### Instructions for the task
In the interview excerpt below on alternative newspapers and a film critic's readership, do these statements agree with the text? Answer yes or no for each, quoting the deciding words. (a) The writer went freelance after 20 years. (b) The long reviews were the most widely read feature of the Reader. (c) Chicago had the highest concentration of the writer's web site readers in a single city.

### Excerpted text
It’s important to add that during this same 20-year period, what were formerly called “alternative” newspapers stopped being alternative, especially in their outlook. Not long after the Reader went online, it started listings of “what the Reader is reading,” and these tended to be exclusively items in the mainstream press. More generally, “alternate” newspapers showed an increasing desire to duplicate mainstream publications, which struck me as suicidal — one reason why I decided to go freelance after 20 years, a decision I haven’t regretted. If any “alternative” journalism survives today, it’s clearly on the Internet, but by and large, I believe the whole concept of “alternative” outlets has been replaced by the concept of niche markets, which I tend to find more congenial. Another way of putting this is to say that I enjoy being a cult writer, which can bring more intensity to one’s engagement with readers. The few times I’ve written for big mainstream publications with millions of readers, the responses have been far less satisfying even when they’re intense—in part because it’s hard to sort out how much they’re responding to the institutional aura of those publications.
JN: How large was your readership, and how did you imagine your typical reader? How did you conceive the public role of a film critic? Did you get much positive or negative mail from readers?
JR: To cite some figures from pp. 262-263 of my collection Placing Movies (California, 1995): “On the basis of a detailed survey about its readership carried out a few years ago, the Reader…has a circulation of 137,000 and an estimated readership of about 412,000….[T]he movie listings and capsule reviews [were] the most widely read or ‘looked at’ featured in the paper,” while the long reviews came in third, “with front-cover articles in second place and cartoons in fourth.” Most of the paper’s highly targeted readership was single (77%) and white (77%), with a median age of 31 and a median annual household income of $39,500, which was quite close to my salary at the time. By contrast, over the past month (writing on January 8, 2013), over 67,000 visits have been paid to my web site by 52,000 people. But whereas my readers at the Reader were almost exclusively Chicagoans, those at my web site live in 165 separate countries, with over 26,000 of these based in the U.S. (2,258 of them are in New York, the highest concentration in a single city, and roughly half that number are in Chicago), approximately a tenth as many in France, and 249 each in Croatia and Egypt, to cite a few more random figures.

### Data below

Calculated properties

amorphous SiO$_2$ with 4.1 OH per 100 Å² of surface, reaction O-H* + SiH2I2 → O-SiH2I* + HI, 1.45 nm² supercell, gas pressure 10 Pa; transition-state theory on HSE06-D3(BJ)//r2SCAN+rVV10 (remark: not checked against measurements; one patch of a glass that a learned potential made; the slab has a lower form); log10 of the rate constant of desorption of the gaseous product in s⁻¹ (250 °C) 13.0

### Response area
(a) Yes: "one reason why I decided to go freelance after 20 years"
(b) No: "while the long reviews came in third"
(c) No: "2,258 of them are in New York, the highest concentration in a single city"